Williams next contends the trial court should have removed potential juror Rucker for cause because of Rucker's statement during voir dire that he would have to hear from both sides before deciding the case. According to Williams, Rucker's statement shows Rucker would be biased if Williams invoked his Fifth Amendment right not to incriminate himself at trial, so the trial court's failure to remove Rucker violated Williams's right to due process. Williams's due process contention is procedurally defaulted because Williams did not raise it in his direct state appeal. Williams asserts his state appellate attorney's failure to raise the claim amounted to ineffective assistance, and this is cause for his default. We cannot consider ineffective assistance as cause because Williams did not exhaust an independent ineffective assistance claim in the state courts, however. Whitmill v. Armontrout, 42 F.3d 1154, 1157 (8th Cir.1994), cert. denied, --- U.S. ----, 116 S.Ct. 249, 133 L.Ed.2d 174 (1995). Contrary to his assertion, Williams was required to raise the claim in a motion to recall the mandate. Hall v. Delo, 41 F.3d 1248, 1250 (8th Cir.1994); Reuscher v. State, 887 S.W.2d 588, 591 (Mo.1994) (en banc), cert. denied, --- U.S. ----, 115 S.Ct. 1982, 131 L.Ed.2d 869 (1995).

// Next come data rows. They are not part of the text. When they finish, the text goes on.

{"compound": "Rb2NaTlI4", "space_group": "P2/m", "method": "DFT (r2SCAN)", "lowest optical-branch frequency at the BZ center (negative for an imaginary mode) [cm^-1]": 24.48}
{"compound": "HfTiZn2", "space_group": "Fm-3m", "method": "vdW-DF3-opt1", "lowest optical-branch frequency at the BZ center (negative for an imaginary mode) [cm^-1]": 171.2}
{"compound": "SnSi3", "space_group": "P3m1", "method": "SevenNet-l3i5 (machine-learned potential)", "lowest optical-branch frequency at the BZ center (negative for an imaginary mode) [cm^-1]": 39.29}
{"compound": "La4NAsSb2", "space_group": "P2/m", "method": "DFT (r2SCAN)", "lowest optical-branch frequency at the BZ center (negative for an imaginary mode) [cm^-1]": -164.3}
{"compound": "Ta4ZrNbW2Co4", "space_group": "Amm2", "method": "DFT (PBEsol)", "lowest optical-branch frequency at the BZ center (negative for an imaginary mode) [cm^-1]": 86.92}
{"compound": "NaHgSbTe4", "space_group": "I-4", "method": "hybrid DFT (HSE06)", "lowest optical-branch frequency at the BZ center (negative for an imaginary mode) [cm^-1]": 20.10}
{"compound": "CdTiTeO6", "space_group": "P312", "method": "SevenNet-0 (machine-learned potential)", "lowest optical-branch frequency at the BZ center (negative for an imaginary mode) [cm^-1]": 83.86}
{"compound": "YAgSn", "space_group": "F-43m", "method": "hybrid DFT (HSE06)", "lowest optical-branch frequency at the BZ center (negative for an imaginary mode) [cm^-1]": 139.7}
{"compound": "InAlP2", "space_group": "P-4m2", "method": "DFT (r2SCAN)", "lowest optical-branch frequency at the BZ center (negative for an imaginary mode) [cm^-1]": 108.3, "average lattice thermal conductivity at 300 K [W m⁻¹ K⁻¹]": 38.64, "lattice thermal conductivity perpendicular to the c axis at 300 K [W m⁻¹ K⁻¹]": 42.91, "lattice thermal conductivity parallel to c (300 K) [W m⁻¹ K⁻¹]": 30.11, "average κ_L at 300 K (isotopically pure) [W m⁻¹ K⁻¹]": 38.75}
{"compound": "BaCaSnO4", "space_group": "Cmcm", "system": "on the lattice of BaSrSnO4", "method": "hybrid DFT (HSE06)", "lowest optical-branch frequency at the BZ center (negative for an imaginary mode) [cm^-1]": -156.2}
{"compound": "Sc4InAl", "space_group": "P-6m2", "system": "under +4.5% shear between [0001] and [1-100]", "method": "DFT (PBEsol)", "lowest optical-branch frequency at the BZ center (negative for an imaginary mode) [cm^-1]": 76.67}
{"compound": "CaSc2Rh3", "space_group": "P4/mmm", "system": "cell parameters taken from CaSc2Pt3", "method": "DFT (r2SCAN)", "lowest optical-branch frequency at the BZ center (negative for an imaginary mode) [cm^-1]": 69.56}
{"compound": "Al2B3N5", "space_group": "Imm2", "system": "ε_biax = -2% in the (001) plane", "method": "DFT (r2SCAN)", "lowest optical-branch frequency at the BZ center (negative for an imaginary mode) [cm^-1]": 246.9, "average lattice thermal conductivity at 300 K [W m⁻¹ K⁻¹]": 125.4, "average κ_L at 300 K (isotopically pure) [W m⁻¹ K⁻¹]": 130.8}
{"compound": "K2H2Se", "space_group": "C2/c", "system": "cell parameters taken from K2H2Te", "method": "DFT (PBEsol)", "lowest optical-branch frequency at the BZ center (negative for an imaginary mode) [cm^-1]": -132.5}
{"compound": "MgZnPbSnS4", "space_group": "P2/m", "system": "+2.4% uniaxial strain parallel to [010]", "method": "DFT (PBEsol)", "lowest optical-branch frequency at the BZ center (negative for an imaginary mode) [cm^-1]": 31.58}
{"compound": "La3O2S", "space_group": "P-3m1", "method": "hybrid DFT (HSE06)", "lowest optical-branch frequency at the BZ center (negative for an imaginary mode) [cm^-1]": 93.05}
{"compound": "LaAgOS", "space_group": "Cmme", "method": "DFT (r2SCAN)", "lowest optical-branch frequency at the BZ center (negative for an imaginary mode) [cm^-1]": 22.16}
{"compound": "chromium(IV) oxide (CrO2)", "space_group": "Fm-3m", "system": "cell parameters taken from WO2", "method": "WC", "lowest optical-branch frequency at the BZ center (negative for an imaginary mode) [cm^-1]": 244.1}
{"compound": "Sc3VO4Br4", "space_group": "Fmm2", "system": "at p = 3 GPa", "method": "r²SCAN+D3(BJ)", "lowest optical-branch frequency at the BZ center (negative for an imaginary mode) [cm^-1]": 56.54}
{"compound": "Nb2Cu3", "space_group": "Immm", "method": "DFT (r2SCAN)", "lowest optical-branch frequency at the BZ center (negative for an imaginary mode) [cm^-1]": 62.97}
{"compound": "Zr2Sn3S7Se3", "space_group": "P3m1", "method": "rVV10", "lowest optical-branch frequency at the BZ center (negative for an imaginary mode) [cm^-1]": 15.22}
{"compound": "In2Ga5P4As3", "space_group": "Cm", "method": "PET-OMAD-S (machine-learned potential)", "lowest optical-branch frequency at the BZ center (negative for an imaginary mode) [cm^-1]": 49.24}
{"compound": "LaAgMgAl4", "space_group": "P4/mmm", "system": "on the lattice of LaAgMgIn4", "method": "DFT (PBEsol)", "lowest optical-branch frequency at the BZ center (negative for an imaginary mode) [cm^-1]": 62.82}
{"compound": "zirconium trisulphide (ZrS3)", "space_group": "P2_1/m", "method": "GFN1-xTB (tight binding)", "remark": "doubtful: it relaxed to a cell whose proportions differ from the given one's by over 8%", "lowest optical-branch frequency at the BZ center (negative for an imaginary mode) [cm^-1]": 78.48}
{"compound": "Sr2Zn4AlGaGe2", "space_group": "Amm2", "method": "DFT (PBEsol)", "lowest optical-branch frequency at the BZ center (negative for an imaginary mode) [cm^-1]": 62.61}
{"compound": "BaCa2Al", "space_group": "P4/mmm", "method": "MACE-MPA-0 (machine-learned potential)", "lowest optical-branch frequency at the BZ center (negative for an imaginary mode) [cm^-1]": 56.64}
{"compound": "Ba2Fe2OS2F2", "space_group": "I4/mmm", "method": "DFT (r2SCAN)", "lowest optical-branch frequency at the BZ center (negative for an imaginary mode) [cm^-1]": 72.23}
{"compound": "PtZn3", "space_group": "Pmm2", "method": "PET-OMAD-S (machine-learned potential)", "lowest optical-branch frequency at the BZ center (negative for an imaginary mode) [cm^-1]": 97.32}
{"compound": "Zn2Ge2P3Sb", "space_group": "C2", "system": "cell parameters taken from Zn2Ge2P3As", "method": "DFT (PBEsol)", "lowest optical-branch frequency at the BZ center (negative for an imaginary mode) [cm^-1]": 64.73}
{"compound": "Zr2C", "space_group": "P-3m1", "system": "on the lattice of Nb2C", "method": "DFT (PBEsol)", "lowest optical-branch frequency at the BZ center (negative for an imaginary mode) [cm^-1]": 208.9}
{"compound": "Sn4PbTe5", "space_group": "I4", "method": "DFT (r2SCAN)", "lowest optical-branch frequency at the BZ center (negative for an imaginary mode) [cm^-1]": -44.67}
{"compound": "strontium hafnium oxide (SrHfO3)", "space_group": "R-3", "system": "ε_biax = +1% in the (0001) plane", "method": "DFT (r2SCAN)", "lowest optical-branch frequency at the BZ center (negative for an imaginary mode) [cm^-1]": 114.8, "direction-averaged optical dielectric constant": 3.634, "polarization-averaged long-wavelength refractive index": 1.906, "birefringence (n_e − n_o)": -0.100}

Because Williams failed to exhaust his independent ineffective assistance claim in state court, the district court correctly declined to consider the claim's merits, and did not abuse its discretion in requiring Williams to choose between deleting the claim from his federal habeas petition, or having the petition dismissed without prejudice to permit exhaustion, see Gray v. Hopkins, 986 F.2d 1236, 1237 (8th Cir.) (per curiam), cert. denied, --- U.S. ----, 114 S.Ct. 122, 126 L.Ed.2d 86 (1993); Nottlemann v. Welding, 861 F.2d 1087, 1088 (8th Cir.1988) (per curiam). We reject Williams's view that the district court was required to hold his habeas petition in abeyance during exhaustion.
Williams also asserts the prosecutor's remarks about the burden of proof and reasonable doubt during voir dire violated his due process rights. Even if the remarks constitute trial error warranting reversal under state law, the remarks did not deny Williams due process under the Constitution. Given the jury instructions correctly defining reasonable doubt, the prosecutor's remarks did not make Williams's entire trial fundamentally unfair. See Anderson v. Goeke, 44 F.3d 675, 679 (8th Cir.1995).
Williams's remaining contentions are procedurally defaulted. In his direct state court appeal, Williams did not raise his claims about the trial court's admission of his mug shots and the prosecutor's reference to his alias and comment on his failure to testify. Because Williams has not shown cause and prejudice or a miscarriage of justice to excuse his procedural defaults, we do not reach the merits of the defaulted contentions.
Accordingly, we affirm the denial of Williams's habeas petition.